NEWS
Professor’s play commemorates Tuscaloosa tornadoes
Louisiana Tech associate professor of theater Paul Crook, a Tuscaloosa, Ala., native, used his memories of the April 2011 tornadoes that devastated his hometown to create a story.
Crook’s play, “Home,” which focuses on watching the destruction from afar, was performed at Shelton State Community College in Tuscaloosa recently to raise money for local tornado relief agencies.
“Earlier this year, the playwriting professor at the University of Alabama sent out a notice to numerous colleagues that a director/teacher from Tuscaloosa — and a good friend of mine, Michael Carr — was soliciting short scripts to put together an evening of plays to commemorate the first anniversary of the April 27 tornadoes,” Crook said.

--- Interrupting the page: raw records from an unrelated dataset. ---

{"compound": "ZrS2", "space_group": "R-3m", "system": "interstitial Li, in the growth that favours it most", "method": "ML-r2SCAN+rVV10 with HSE06 band edges", "remark": "further charges may be stable", "energy of defect formation with the Fermi level at the gap centre [eV]": -0.70}
{"compound": "RbTaN2", "space_group": "Pna21", "system": "interstitial H", "method": "an ML model of the study of a defect (r2SCAN, against HSE06's band edges)", "remark": "further charges may be stable", "defect formation energy E_f (E_F at midgap, most favorable chemical potentials) [eV]": 0.85}
{"compound": "cubic nitrogen(III) fluoride (NF3)", "space_group": "Fd-3", "system": "nitrogen vacancy defect (Vac_N), growth conditions giving the lowest defect formation energy", "method": "ML-r2SCAN+rVV10 with HSE06 band edges", "remark": "further charges may be stable", "energy of defect formation with the Fermi level at the gap centre [eV]": 1.68}
{"compound": "Cu2ZnSnS4", "space_group": "I-42m", "system": "Nb on Cu's site", "method": "an ML model of the study of a defect (r2SCAN, against HSE06's band edges)", "remark": "further charges may be stable", "defect formation energy E_f (E_F at midgap, most favorable chemical potentials) [eV]": 3.26}
{"compound": "monoclinic Bi3LaO4Br4", "space_group": "C2/m", "system": "native oxygen interstitial (O_i), growth conditions giving the lowest defect formation energy", "method": "ML-r2SCAN with HSE06 band edges", "remark": "further charges may be stable", "energy of defect formation with the Fermi level at the gap centre [eV]": 1.84}
{"compound": "MoO3", "space_group": "Ama2", "system": "Mo on O's site, in the growth that favours it most", "method": "ML-r2SCAN with HSE06 band edges", "remark": "further charges may be stable", "energy of defect formation with the Fermi level at the gap centre [eV]": 1.15}
{"compound": "rhombohedral LaSrAsSe", "space_group": "R3m", "system": "nitrogen incorporated on the selenium sublattice (N_Se), growth conditions giving the lowest defect formation energy", "method": "ML-r2SCAN+rVV10 with HSE06 band edges", "remark": "further charges may be stable", "energy of defect formation with the Fermi level at the gap centre [eV]": 1.07}
{"compound": "rhombohedral YFrSe2", "space_group": "R-3m", "system": "antimony incorporated on the selenium sublattice (Sb_Se)", "method": "an ML model of the study of a defect (r2SCAN+rVV10, against HSE06's band edges)", "remark": "further charges may be stable", "defect formation energy E_f (E_F at midgap, most favorable chemical potentials) [eV]": 1.28}
{"compound": "triclinic bismuth niobate", "system": "titanium incorporated on the niobium sublattice (Ti_Nb), growth conditions giving the lowest defect formation energy", "method": "ML-r2SCAN with HSE06 band edges", "remark": "further charges may be stable", "energy of defect formation with the Fermi level at the gap centre [eV]": -0.46}
{"compound": "monoclinic RhSbP", "space_group": "P21/c", "system": "cobalt incorporated on the phosphorus sublattice (Co_P), growth conditions giving the lowest defect formation energy", "method": "ML-r2SCAN with HSE06 band edges", "remark": "further charges may be stable", "energy of defect formation with the Fermi level at the gap centre [eV]": 2.12}
{"compound": "columbite magnesium niobate", "system": "native magnesium interstitial (Mg_i), growth conditions giving the lowest defect formation energy", "method": "ML-r2SCAN with HSE06 band edges", "remark": "further charges may be stable", "energy of defect formation with the Fermi level at the gap centre [eV]": -0.82}
{"compound": "hexagonal gallium(II) selenide (GaSe)", "space_group": "P63/mmc", "system": "nitrogen incorporated on the selenium sublattice (N_Se), growth conditions giving the lowest defect formation energy", "method": "ML-r2SCAN+rVV10 with HSE06 band edges", "remark": "further charges may be stable", "energy of defect formation with the Fermi level at the gap centre [eV]": 1.47}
Within ML-r2SCAN+rVV10 with HSE06 band edges, Au(111) [Fm-3m] on a PbSe(100) [Fm-3m] substrate (remark: this method failed a lab check) is found to have a barrier height Φ_Bn of -0.01 eV.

Formula, Space group, System, Theory, Remark, Acceptor level (0/-) above E_v [eV]
AlInCu2Te4, "I-42m, No. 121", Mg on the In site, ML-r2SCAN+rVV10 with HSE06 band edges, further charges may be stable, 0.03
BaGa2Ge2O8, C2/c, interstitial O, ML-r2SCAN with HSE06 band edges, further charges may be stable, 3.07
AgCuNa4P2, "C2/m, No. 12", missing P atom, ML-r2SCAN+rVV10 with HSE06 band edges, further charges may be stable, 1.43
TaSrKSe4, "P2_1/m, No. 11", antisite Sr on the Se sublattice, ML-HSE06, further charges may be stable, 2.61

“I wrote one that was actually an adaptation of a Facebook post I wrote a few days after the storm and sent it to them. I was fortunate that my script was selected to be the prologue piece to the evening of theater. And I was extremely humbled and thankful to have a very small part in raising some more donations, which the performances did, for ongoing tornado relief efforts.”
Crook said none of his family or friends suffered physical injuries, but the tornadoes’ impact on his hometown affected him.
“Its after-effects had a profound impact on me,” he said. “We weren’t able to go over and help with clean up, but my family and I did help spearhead a local relief effort, collecting donations for the ‘Roll Bama Roll/Well That’s Cool Sunshine Express,’ which was a relief effort by Alabama alumni that went from Pasadena to Tuscaloosa picking up donations in an 18-wheeler.”
“Home” served as the prologue to nine other plays that were performed to tell the story of the tornadoes, collectively called, “Inside the Tornado.”